## TRY IT
Every line of the records below from the line with "Calculations on SrAl12Sb6Se10" up to and including the line with "extra Sb atom" must be reproduced exactly, and no line outside that range.

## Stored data
------------------------------------

Computed values

Q: What does r2SCAN meta-GGA give for an O atom (bonded to 2 In and 1 Ga; to 3 In and 1 Ga without the defect; 3.72 Å from the defect) at an O vacancy holding two H (charge +2; as one H on metal and a hydroxyl; the missing O was bonded to 1 In, 1 Ga and 2 Zn; nearest metals Ga at 1.8 Å, Zn at 2.1 Å, In at 2.3 Å, Zn at 2.5 Å and Zn at 3.3 Å) in InGaZnO4 (amorphous, quench rate = 270 K/ps) (remark: not checked against measurements; a learned potential made the glass; without the cell's charged background, about 0.2 eV higher per unit of positive charge; with the core hole its sign may differ)?
A: The initial-state ΔBE(O 1s) vs. the O mean in the defect-free film is 0.12 eV and the initial-state oxygen 1s core-electron binding energy minus that of the same atom without the defect is 0.12 eV.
Simulation summary

formula	case	functional	remark	result
InGaZnO4 with an amorphous structure	O atom (bonded to 2 In and 1 Ga; to 2 In, 1 Ga and 1 Zn without the defect; 3.93 Å from the defect) at interstitial H (charge -1; as a hydroxyl; nearest metals Ga at 2.3 Å, In at 2.4 Å, Ga at 2.4 Å, Ga at 2.6 Å and In at 3.0 Å)	HSE06 on r2SCAN geometries	such values missed their lab check; a learned potential made the glass; metals trap two of the electrons, and in HSE06 such forms are almost never as stable as charge +1; includes a lasting rearrangement of the glass	nuclear quadrupole coupling constant C_Q of ¹⁷O 5.03 MHz
Ga2O3 with an amorphous structure	O atom (bonded to 3 Ga; to 4 Ga without the defect; 3.20 Å from the defect) at interstitial H (charge -1; as a hydroxyl; nearest metals Ga at 2.0 Å, Ga at 2.5 Å, Ga at 2.5 Å, Ga at 3.1 Å and Ga at 3.7 Å)	r2SCAN	such values missed their lab check; a learned potential made the glass; metals trap two of the electrons, and in HSE06 such forms are almost never as stable as charge +1	nuclear quadrupole coupling constant C_Q of ¹⁷O 3.65 MHz; EFG asymmetry parameter η 0.34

Calculations on orthorhombic MnRhGe in Pnma with r2SCAN yield a transport spin polarisation P_t of 53 %, a minimum plasma energy ħω_p over all directions of 3.06 eV, an ω_p (maximum over directions) of 3.09 eV, an electron mean free path–resistivity product λρ_0 of 26.0 10⁻¹⁶ Ω m², a ρλ along the best axis of 25.0 10⁻¹⁶ Ω m² and a ρ_0λ along the worst transport axis of 27.7 10⁻¹⁶ Ω m².
With r2SCAN, we obtain for Mg3Ni20P6 in Fm-3m a ΔE_f of -0.48 eV per atom.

- In₂Al₄As₃P₃ [P3m1]: GGA-PBE (remark: doubtful: it includes the strain energy of another functional's geometry) alloy formation enthalpy from the P3m1 parent compounds InAl₂As₃ and InAl₂P₃ 16.39 meV per atom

First-principles data

Q: What does DFT (LDA) give for C5F3BrOS (P21/c) (remark: doubtful: it includes the strain energy of another functional's geometry)?
A: The ΔEf is -0.66 eV per atom.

Calculated properties

We ran DFT (PBEsol) on the (11-20) surface of GaAl2Sb3 (space group P3m1) (10.9 Å film) and found that its valence band maximum below the vacuum level is 4.74 eV.
When a (010)-oriented surface of gamma-AlH3 (11.0 Å film) is calculated with SCAN, the valence band maximum below the vacuum level is 6.58 eV.
When the (010) surface of Mg2ZnO3 (space group Immm) (6.3 Å film) is calculated with DFT (LDA), the valence band maximum below the vacuum level is 5.31 eV.
When a freestanding sheet of AgInI4 (space group P2/m, No. 10) (1 layer) is calculated with PBE+D3(BJ), the valence band maximum below the vacuum level is 5.55 eV.
We ran DFT (PBEsol) on a freestanding sheet of WSSe (remark: doubtful) and found that its valence band maximum below the vacuum level is 5.79 eV.
When a freestanding sheet of 3R-MoS2 (space group R3m, No. 160) (4 layers) is calculated with HSE06@PBE (remark: doubtful), the valence band maximum below the vacuum level is 5.46 eV. Measurements on MoS2 (2H monolayer, P63/mmc) find an ionisation energy of 6.02 eV (monolayer, UPS).
We ran RPBE on a (010)-oriented surface of TaNbAsP (space group Pc, No. 7) (14.3 Å film) and found that its valence band maximum below the vacuum level is 4.03 eV.
When a (11-20)-oriented surface of MgSnCTe (space group R3m, No. 160) (7.8 Å film) is calculated with DFT (PBE), the valence band maximum below the vacuum level is 4.54 eV.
DFT results

Crystal, Symmetry, System, Theory, Remark, Result
ZrPtAl, P-62c, relaxed using the r2SCAN functional, r2SCAN meta-GGA, -, "ballistic-limit conductance per cross-sectional area, current crossing the (0001) plane 0.480 ×10¹⁵ S/m²; ballistic-limit conductance per cross-sectional area, current crossing the (10-10) plane 0.208 ×10¹⁵ S/m²; ballistic-limit conductance per cross-sectional area, current crossing the (11-20) plane 0.213 ×10¹⁵ S/m²; ballistic-limit conductance per cross-sectional area, current crossing the (10-11) plane 0.349 ×10¹⁵ S/m²"
Th3P4-type La3Se4, -, relaxed using the r2SCAN functional, r²SCAN + spin-orbit coupling, "without dispersion, so weakly bound layers or chains may lie too far apart", "ballistic-limit conductance per cross-sectional area, current crossing the (001) plane 0.275 ×10¹⁵ S/m²; ballistic-limit conductance per cross-sectional area, current crossing the (110) plane 0.282 ×10¹⁵ S/m²; ballistic-limit conductance per cross-sectional area, current crossing the (111) plane 0.296 ×10¹⁵ S/m²"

{"compound": "Cd1 Mg1 O2", "space_group": "R-3m", "method": "HSE03", "theoretical E_g [eV]": 2.68}
{"compound": "Hg1 S1 Te1 Zn1", "space_group": "R3m", "method": "r2SCAN+D4", "remark": "doubtful: the gap is so narrow that the bands may be crossed or inverted", "theoretical E_g [eV]": 0.07}
{"compound": "Br6 Cr1 Fe1", "space_group": "R3", "system": "two-dimensional crystal, 2 layers", "method": "DFT (LDA)", "remark": "not the ground state; doubtful: the gap is so narrow that the bands may be crossed or inverted", "theoretical E_g [eV]": 0.02}
{"compound": "Al1 As1 In2 P2", "space_group": "P3m1", "system": "(11-20) surface plane, 8.2 Å film", "method": "HSEsol", "theoretical E_g [eV]": 1.85}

Calculations on MgAl2Te4 (I-4) with r2SCAN+rVV10 yield a bulk elastic modulus of 32 GPa.
Calculations on Sr4CaO5 (C2/m) with r2SCAN meta-GGA yield a calculated E_gap of 3.84 eV.
With r2SCAN meta-GGA, we obtain for La3NiAlO7 (P63) a calculated E_gap of 2.39 eV.
Calculations on RbPt2IrSe6 (C2/m) with r2SCAN+rVV10 yield a D_calc of 6.63 g/cm^3, an energy above the lowest-energy combination of other phases of 2 meV atom⁻¹ and a cohesive energy of 4.28 eV/atom.
Calculations on Cs8Fe8SnSi15O48 (P1) with r2SCAN+U yield a bulk elastic modulus of 39 GPa.
Calculations on Mg3W2O10 (P-1) with r2SCAN+U (remark: the magnetic order is undecided) yield a total magnetic moment per atom of 0.07 μ_B/atom.
With r2SCAN+D4, we obtain for GaF3 (P63/mmc) a formation energy from the elements of -2.60 eV/atom. As measured, GaF3 (R-3c) has a formation enthalpy of -1163 kJ/mol (298 K).
Calculations on NiV4S8 (C2/m) with r2SCAN meta-GGA yield an average volume per atom of 16.9 Å³ per atom.
Calculations on a neutral Cu vacancy in KCuHfTe3 (Cmcm) with r2SCAN+rVV10 yield a vacancy-induced change in total magnetic moment of 0.00 Bohr magnetons.
Calculations on Zn2GaAlAs2S2 (Pm) with r2SCAN meta-GGA yield an elastic shear modulus of 40 GPa and a Young's modulus of 102 GPa.
Calculations on double perovskite Ca2AlTaO6 with HSE06 hybrid DFT yield a calculated E_gap of 5.88 eV.
Calculations on SrAl12Sb6Se10 (I-43m) with r2SCAN+rVV10 yield a D_calc of 3.91 g/cm^3, an energy above the lowest-energy combination of other phases of 47 meV atom⁻¹ and a cohesive energy of 3.88 eV/atom.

Simulation summary

Compound & Symmetry & System & Functional & Remark & Result \\
\hline
extra Sb atom in organosilicate glass (SiCOH), CH2 bridge fraction 25% & - & charge +3, mean over cells' lowest sites & DFT (r2SCAN) & this method missed its lab check; the glass is a bond-switching model & nearest-neighbor distance of Sb 2.12 angstrom \\
cubic W (wolfram) & #229 & Sb_W at the 1/2⟨111⟩ edge dislocation, Burgers vector 1/2⟨111⟩, line along ⟨112⟩, glide plane (110), one defect per 7.7 Å of line & DFT (PBEsol) & - & Sb nearest-neighbour distance at the dislocation core 2.74 angstrom; Löwdin atomic charge of Sb at the dislocation core 0.04 e; lowest-energy site to core center distance 1.8 angstrom; excess Voronoi volume of the lowest-energy site, evaluated in the undecorated dislocation core 16.7 % \\
cubic Ge (germanium) & #227 & antimony replacing germanium at the Shockley partial of 30° character, Burgers vector 1/6⟨112⟩, line along ⟨110⟩, glide plane (111), core structure: glide set, with its core atoms paired along the line, one defect per 16.1 Å of line & DFT (r2SCAN) & - & nearest-neighbor distance of Sb in bulk, q = +1 2.63 angstrom; Lowdin charge of Sb, bulk defect in charge state +1 0.37 e \\
cubic Si (elemental silicon) & #227 & antimony replacing silicon at the Shockley partial of 90° character, Burgers vector 1/6⟨112⟩, line along ⟨110⟩, glide plane (111), core structure: glide set, with the single-period reconstruction, one defect per 15.4 Å of line & DFT (r2SCAN) & - & shortest interatomic distance to Sb at the core in charge state +1 2.57 angstrom; net atomic charge of Sb at the dislocation core from Löwdin population analysis, charge state +1 0.31 e; separation between the most favourable binding site and the centre of the dislocation core in charge state +1 3.5 angstrom; Voronoi excess volume, before segregation, of its most favourable core site at charge +1 6.3 % \\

Simulation summary

La2ZnSi3 (P-6m2, #187)
functional: r²SCAN
ρλ figure of merit along the worst transport axis: 81.9 ×10⁻¹⁶ Ω m²

Hf2Ni3Zn (P4mm, #99)
functional: r²SCAN
remark: metallic, and in good metals electrons carry most of the heat
B/G ratio: 2.76
longitudinal wave speed cL: 4.53 km/s
transverse sound velocity: 2.24 km/s
average sound speed v_avg: 2.52 km/s
Debye temperature (ΘD): 307 K
κ_min: 0.84 W/mK

BaHf(PO4)2 (P-3, #147)
functional: r2SCAN shifted to the HSE06 gap
photon energy hν at the 1 per micron onset of direct absorption: 6.99 eV
calculated offset of the absorption onset above the band gap: 0.06 eV
photon energy hν at the 10 per micron onset of direct absorption: 7.16 eV
optical absorption coefficient for vertical transitions at a wavelength of 589 nm: 0.00 per μm
theoretical maximum power conversion efficiency of a 0.5 μm thick solar cell from direct absorption: 0.0 %

ScMg4 (I4/m, #87)
functional: r²SCAN
ρλ figure of merit along the worst transport axis: 13.7 ×10⁻¹⁶ Ω m²
spin polarization of the current: -6 %

Nd2Co15Ga2 (R-3m, #166)
functional: r²SCAN
atomic volume: 13.2 Å³/atom

Tm2Co3Si5 (C2/c, #15)
functional: r²SCAN
electron occupation of the 5d subshell per thulium atom: 2.5
band center ε_5d − EF of occupied Tm states: -3.37 eV
electron occupation of the 3d subshell per cobalt atom: 8.0
band center ε_3d − EF of occupied Co states: -2.14 eV
electron occupation of the 3p subshell per silicon atom: 2.8
band center ε_3p − EF of occupied Si states: -4.17 eV

K(HF)2(AsF6) (C2/m, #12)
functional: r²SCAN
electron occupation of the 3p subshell per potassium atom: 6.0
K 3p-band center vs. VBM (occupied states): -8.86 eV
electron occupation of the 4s subshell per arsenic atom: 0.6
As 4s-band center vs. VBM (occupied states): -8.24 eV
electron occupation of the 4p subshell per arsenic atom: 0.9
As 4p-band center vs. VBM (occupied states): -4.44 eV

Sc3VO6 (R-3, #148)
functional: r2SCAN+U
V–O nearest-neighbor distance: 2.00 Å
Sc–O nearest-neighbor distance: 2.05 Å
Computed values

crystal	symmetry	case	lab value	theory	result
Sn2RbTlO3	R-3m	same cell size and shape as CsRbSn2O3	-	r2SCAN	strong-absorption onset (α = 10 μm⁻¹) 1.928 eV; spectral reflectance at 589 nm 31.09 %; n at 589 nm 3.155; optical constant k at λ = 589 nm 1.025; n at 193 nm 1.505; optical constant k at λ = 193 nm 0.956
Ce4PdPtN4	Cmmm	-	-	PBEsol	ΔEf -1.39 eV atom⁻¹
α-quartz GeO2	P3_121	under uniaxial strain of -2% in the [0001] direction	unstrained GeO2 (P3221): volume 13.53 Å³/atom (diffraction)	HSE06	V/N 13.9 Å3/atom
AlKS2	C2	-	-	HSE06	calculated VBM–CBM gap 4.37 eV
{"formula": "InGaZnO4 in the amorphous state", "case": "O atom (neighbours Ga at 1.82 Å (which has 4 O), Zn at 1.95 Å (4 O), In at 2.12 Å (6 O); 3.06 Å from the defect) at an O vacancy holding one H (charge -1; as H on metal; the missing O was bonded to 1 In and 3 Ga; nearest metals Ga at 2.0 Å, Ga at 2.2 Å, Ga at 2.5 Å, In at 2.5 Å and In at 2.9 Å)", "xc": "DFT-r2SCAN", "remark": "such values missed their lab check; a learned potential made the glass; metals trap two of the electrons, and in HSE06 such forms are almost never as stable as charge +1", "¹⁷O quadrupolar coupling constant C_Q [MHz]": 4.01, "electric-field-gradient (EFG) asymmetry η": 0.27}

[hybrid DFT (HSE06)] monoclinic hafnium(IV) oxide, F incorporated on the O sublattice adjacent to Al incorporated on the Hf sublattice, charge +1, spin 1/2, on the O site with 3 Hf at a mean 2.08 Å, about C1 symmetry, nucleus: Hf with 7 O at 2.02 to 2.28 Å, 2.12 Å from the atom with the most spin (remark: a lower, rearranged state exists; the isotropic part lacks core polarization): principal component of A(¹⁷⁷Hf) with the smallest absolute value = -21.0 MHz, ¹⁷⁷Hf principal hyperfine coupling constant (middle by magnitude) = -22.1 MHz, ¹⁷⁷Hf principal hyperfine coupling constant (largest in magnitude) = -24.0 MHz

{"formula": "CrIn3O6", "sg": "R-3", "xc": "r2SCAN", "modulus of rigidity (G) [GPa]": 72, "Young's modulus E [GPa]": 190}
{"formula": "TiNiRh2", "sg": "P4/mmm", "xc": "r2SCAN", "modulus of rigidity (G) [GPa]": 119, "Young's modulus E [GPa]": 304}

------------------------------------

## RESULT OF THIS EXERCISE
Calculations on SrAl12Sb6Se10 (I-43m) with r2SCAN+rVV10 yield a D_calc of 3.91 g/cm^3, an energy above the lowest-energy combination of other phases of 47 meV atom⁻¹ and a cohesive energy of 3.88 eV/atom.

Simulation summary

Compound & Symmetry & System & Functional & Remark & Result \\
\hline
extra Sb atom in organosilicate glass (SiCOH), CH2 bridge fraction 25% & - & charge +3, mean over cells' lowest sites & DFT (r2SCAN) & this method missed its lab check; the glass is a bond-switching model & nearest-neighbor distance of Sb 2.12 angstrom \\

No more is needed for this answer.